Speaking at a conference on Digital Public Infrastructure (DPI) hosted by India’s UN mission, he recalled his visit to India in January, when, he said, he saw the rapid expansion of digital public infrastructure that has removed many barriers and “enabled millions to achieve financial independence and prosperity”.

“In just seven years, India’s digital public infrastructure model has achieved over 80 per cent financial inclusion for its citizens, and now accounts for more than 60 per cent of all digital transactions worldwide,” he said.

At the conference, India showcased its Citizen Stack, the pioneering DPI, that provides seamless interoperability between various functions, from identity (for example, Aadhar) and payments (like UPI and Walmart’s PhonePe) to health (Sanjeevani) and public services delivery.

India’s Electronics Minister Ashwini Vaishnaw in a video message said, “India believes in the ethos of ‘One World, One Family, One Future’ (and) consistent with our ethos, we offer our Citizen Stack to the world.”

“The G20 summit in New Delhi last year recognised the transformative power of DPI and following this, India took the initiative to establish a global repository for DPIs currently housing over 55 DPIs from 16 countries,” he said.

“India has pledged $200 million to a social impact fund that will accelerate DPI adoption globally, especially in the developing countries,” he added.

In the digital universe, India’s DPI is unique because unlike the commerce-driven systems predominating the West or the closed government-controlled model in China, India’s DPI provides an open digital infrastructure with guardrails that the private and public sectors can use.

India’s Permanent Representative Ruchira Kamboj said, “India’s journey offers powerful lessons for other nations embarking on digital transformations emphasising a design approach focused on shared building blocks to spur innovation across ecosystems.”

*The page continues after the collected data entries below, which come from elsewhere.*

With r2SCAN+rVV10 with HSE06 band edges, we obtain for Zn<sub>Te</sub> in wurtzite zinc telluride (P6<sub>3</sub>mc) (optimal growth conditions for forming the defect) a formation energy with Fermi level at valence band top (charge +2) of 1.40 eV, a formation energy with Fermi level at valence band top (charge +1) of 2.04 eV, a formation energy with Fermi level at valence band top (charge 0) of 2.72 eV, a formation energy with Fermi level at valence band top (charge -1) of 3.98 eV, a formation energy with Fermi level at valence band top (charge -2) of 5.70 eV and a formation energy with Fermi level at valence band top (charge -3) of 8.36 eV.

Calculations on Ta<sub>Zn</sub> in tri-α-PbO2-type zinc tantalate (optimal growth conditions for forming the defect) with r2SCAN with HSE06 band edges (remark: further charges may be stable) yield a formation energy with Fermi level at valence band top (charge +3) of -10.58 eV and a formation energy with Fermi level at valence band top (charge +1) of -2.25 eV.

With r2SCAN with HSE06 band edges, we obtain for Te<sub>Se</sub> in tetragonal Be<sub>2</sub>SeTe (I-42d) (optimal growth conditions for forming the defect) a formation energy with Fermi level at valence band top (charge 0) of 0.09 eV.

With r2SCAN with HSE06 band edges, we obtain for H<sub>i</sub> in tetragonal LaOPZn (P4/nmm) (optimal growth conditions for forming the defect) a formation energy with Fermi level at valence band top (charge +1) of 0.65 eV and a formation energy with Fermi level at valence band top (charge -1) of 3.23 eV.

With r2SCAN with HSE06 band edges, we obtain for Va<sub>Cu</sub> in sulvanite (Cu<sub>3</sub>S<sub>4</sub>V) (optimal growth conditions for forming the defect) a formation energy with Fermi level at valence band top (charge 0) of 1.22 eV and a formation energy with Fermi level at valence band top (charge -1) of 1.33 eV.

Calculations on Hf<sub>i</sub> in orthorhombic Hf<sub>2</sub>N<sub>2</sub>S (Immm) (optimal growth conditions for forming the defect) with r2SCAN with HSE06 band edges (remark: further charges may be stable) yield a formation energy with Fermi level at valence band top (charge +4) of -3.93 eV, a formation energy with Fermi level at valence band top (charge +3) of -2.94 eV, a formation energy with Fermi level at valence band top (charge +2) of -1.63 eV and a formation energy with Fermi level at valence band top (charge +1) of 0.56 eV.

Calculations on Va<sub>Al</sub> in cubic Al<sub>3</sub>As<sub>4</sub>In (P-43m) (optimal growth conditions for forming the defect) with r2SCAN with HSE06 band edges yield a formation energy with Fermi level at valence band top (charge -3) of 6.02 eV.

With r2SCAN with HSE06 band edges, we obtain for Va<sub>Ge</sub> in monoclinic GeO<sub>5</sub>Pb<sub>3</sub> (P2<sub>1</sub>) (optimal growth conditions for forming the defect) a formation energy with Fermi level at valence band top (charge -4) of 9.89 eV.

Calculations on As<sub>Se</sub> in orthorhombic BCuSe<sub>2</sub> (Pna2<sub>1</sub>) (Wyckoff position 4a at (0.11, 0.14, 0.61), chemical potentials most favourable to the defect) with r2SCAN with HSE06 band edges yield a formation energy with Fermi level at valence band top (charge 0) of 1.44 eV and a formation energy with Fermi level at valence band top (charge -1) of 1.59 eV.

“We invite you to engage with us, let’s stack up the benefits worldwide, and help millions more,” she said, “achieve their dreams”.

To evangelise the DPI model, India’s UN Mission is holding one-on-one sessions on Friday for countries that are interested in adopting it.

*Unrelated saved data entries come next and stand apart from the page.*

First-principles data

We ran r2SCAN on In3AsSb2 in Cm and found that its density of states within about 0.2 eV of the Fermi level is 0.381 states/eV per atom.
We ran r2SCAN on MoTi in Pmmn, orthorhombic and found that its density of states within about 0.2 eV of the Fermi level is 0.896 states/eV per atom, its shear modulus (Hill average) is 71.95 GPa, its Young's modulus (Hill average) is 189.8 GPa, its Poisson's ratio (Hill average) is 0.319, its longitudinal speed of sound in a polycrystal is 6.042 km/s and its transverse speed of sound in a polycrystal is 3.114 km/s.
We ran OFR2 on IrRu5TaTi in Pmm2, orthorhombic and found that its density of states within about 0.2 eV of the Fermi level is 1.150 states/eV per atom.
When Ni4PdPtRu2 in Pmm2, orthorhombic is calculated with r2SCAN, the density of states within about 0.2 eV of the Fermi level is 1.645 states/eV per atom.
We ran PBEsol on Co8Mn in I4/mmm, tetragonal and found that its density of states within about 0.2 eV of the Fermi level is 1.071 states/eV per atom, its spin polarisation near the Fermi level is -49.71 % and its largest spin moment on one atom is 2.844 μB.
When Al4NiRu3 in Cmmm, orthorhombic (uniaxial [001] strain of +1.6%) is calculated with LDA, the density of states within about 0.2 eV of the Fermi level is 0.528 states/eV per atom.
We ran BEEF-vdW on Cu3NiTi2 in Cmmm, orthorhombic (using the Ti2Cu3Al cell parameters) and found that its density of states within about 0.2 eV of the Fermi level is 0.947 states/eV per atom, its spin polarisation near the Fermi level is 19.82 % and its largest spin moment on one atom is 0.667 μB.
When Cu3Ti2 in I4/mmm, tetragonal is calculated with r2SCAN, the density of states within about 0.2 eV of the Fermi level is 0.538 states/eV per atom, the spin polarisation near the Fermi level is -18.07 % and the largest spin moment on one atom is 0.484 μB.
We ran rSCAN on Sn2NbSe3Te3 in P3m1 and found that its density of states within about 0.2 eV of the Fermi level is 0.466 states/eV per atom.
When L12 Pt3Ti in Pm-3m, cubic (uniaxial [001] strain of +1%) is calculated with optB88-vdW (remark: doubtful), the density of states within about 0.2 eV of the Fermi level is 0.544 states/eV per atom.
When L12 Rh3V ((001) biaxial strain, ε∥ = +1.6%, ε⊥ = 0) is calculated with LDA (remark: doubtful: the average over energy may be far from the value at the Fermi level itself, and can even change the other way), the density of states within about 0.2 eV of the Fermi level is 0.645 states/eV per atom.
We ran BEEF-vdW on RhCo7 in P-6m2 and found that its density of states within about 0.2 eV of the Fermi level is 0.875 states/eV per atom, its spin polarisation near the Fermi level is -65.19 % and its largest spin moment on one atom is 1.721 μB.
We ran rSCAN on CGaTa2 MAX phase and found that its density of states within about 0.2 eV of the Fermi level is 0.360 states/eV per atom.
When B3Mn2 in P63/mmc, hexagonal is calculated with WC, the density of states within about 0.2 eV of the Fermi level is 0.516 states/eV per atom.
We ran r2SCAN+rVV10 on Al2CuNi2Pt in Amm2, orthorhombic (uniaxial [001] strain of +1.6%) and found that its density of states within about 0.2 eV of the Fermi level is 0.411 states/eV per atom, its energy relative to the unstrained cell is 1.370 meV/atom and its uniaxial stress, positive in tension is 2.279 GPa.
When FeNb6Ru in Pm-3, cubic is calculated with WC, the density of states within about 0.2 eV of the Fermi level is 0.768 states/eV per atom.
When C3Hf3N2V2 in I4/mmm, tetragonal is calculated with HSE06, the density of states within about 0.2 eV of the Fermi level is 0.342 states/eV per atom.
When Ti2Nb2AgCu5 in P4mm is calculated with PBEsol, the density of states within about 0.2 eV of the Fermi level is 0.745 states/eV per atom, the spin polarisation near the Fermi level is -1.26 % and the largest spin moment on one atom is 0.186 μB.
When AgBiSr2 in P4/mmm, tetragonal (input structure: variant 1 in space group P4/mmm) is calculated with PBEsol, the density of states within about 0.2 eV of the Fermi level is 0.479 states/eV per atom and the mean Fermi velocity is 7.110 10⁵ m/s.
We ran optB88-vdW on Au6SnTi in C2/m, monoclinic and found that its density of states within about 0.2 eV of the Fermi level is 0.503 states/eV per atom.
When WAs2 in C2/m is calculated with LAK, the density of states within about 0.2 eV of the Fermi level is 0.331 states/eV per atom.
When Ba2SnZn7 in P-4m2, tetragonal is calculated with vdW-DF3-opt2, the density of states within about 0.2 eV of the Fermi level is 0.641 states/eV per atom.
When C4NTi5 in Immm, orthorhombic (under biaxial strain of +1.5% in the (010) plane) is calculated with OFR2, the density of states within about 0.2 eV of the Fermi level is 0.201 states/eV per atom.
We ran r2SCAN on BaO6PbTa2 in P4/mmm, tetragonal (under biaxial strain of -2% in the (001) plane) and found that its density of states within about 0.2 eV of the Fermi level is 0.316 states/eV per atom, its energy relative to the unstrained cell is 15.47 meV/atom and its mean in-plane stress, positive in tension is -9.450 GPa.
When Al5IrTa2 in C2/m, monoclinic (uniaxial [010] strain of +2.4%) is calculated with TASK, the density of states within about 0.2 eV of the Fermi level is 0.439 states/eV per atom.
Experimentally, NpMn2 (cubic Laves phase (MgCu2 type), Fd-3m) has an ordered moment of 0.3 μB (for Np, neutron diffraction or Mössbauer). We ran PBEsol on NpMn2 in Fd-3m (remark: doubtful) and found that its density of states within about 0.2 eV of the Fermi level is 2.078 states/eV per atom, its spin polarisation near the Fermi level is -5.34 % and its largest spin moment on one atom is 1.946 μB.
When Pd2CuSn in Fm-3m (at 4 GPa) is calculated with PBEsol, the density of states within about 0.2 eV of the Fermi level is 0.374 states/eV per atom, the mean Fermi velocity is 9.311 10⁵ m/s and the enthalpy relative to the P4/mmm structure is -20.48 meV/atom.
When AsPt5Sc in P4/mmm, tetragonal (using the ScPt5P cell parameters) is calculated with LDA, the density of states within about 0.2 eV of the Fermi level is 0.218 states/eV per atom.
When Al3Ti4 in P6/mmm, hexagonal is calculated with OFR2, the density of states within about 0.2 eV of the Fermi level is 0.560 states/eV per atom.
We ran MS1 on Cu2InSn in Pmc21, orthorhombic (remark: doubtful) and found that its density of states within about 0.2 eV of the Fermi level is 0.335 states/eV per atom.
We ran PBEsol on BiNY2 in P4/nmm, tetragonal ([100], [001] shear strain component = +4.5%) and found that its density of states within about 0.2 eV of the Fermi level is 0.115 states/eV per atom, its energy relative to the unstrained cell is 3.039 meV/atom and its shear stress is 0.946 GPa.
We ran rev-vdW-DF2 on Ga2In2Se3Te3 in P2/m, monoclinic and found that its density of states within about 0.2 eV of the Fermi level is 0.477 states/eV per atom.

Amitabh Kant, who was India’s Sherpa for the G20 Summit, said that India was offering a “modular open source identity platform” that can be adopted by any country’s needs.

“Do not replicate what India has done,” he said. “If you want to transform the lives of citizens like India, you can use the model based on your own country’s ethos in a manner so that you can transform the lives of your citizens.”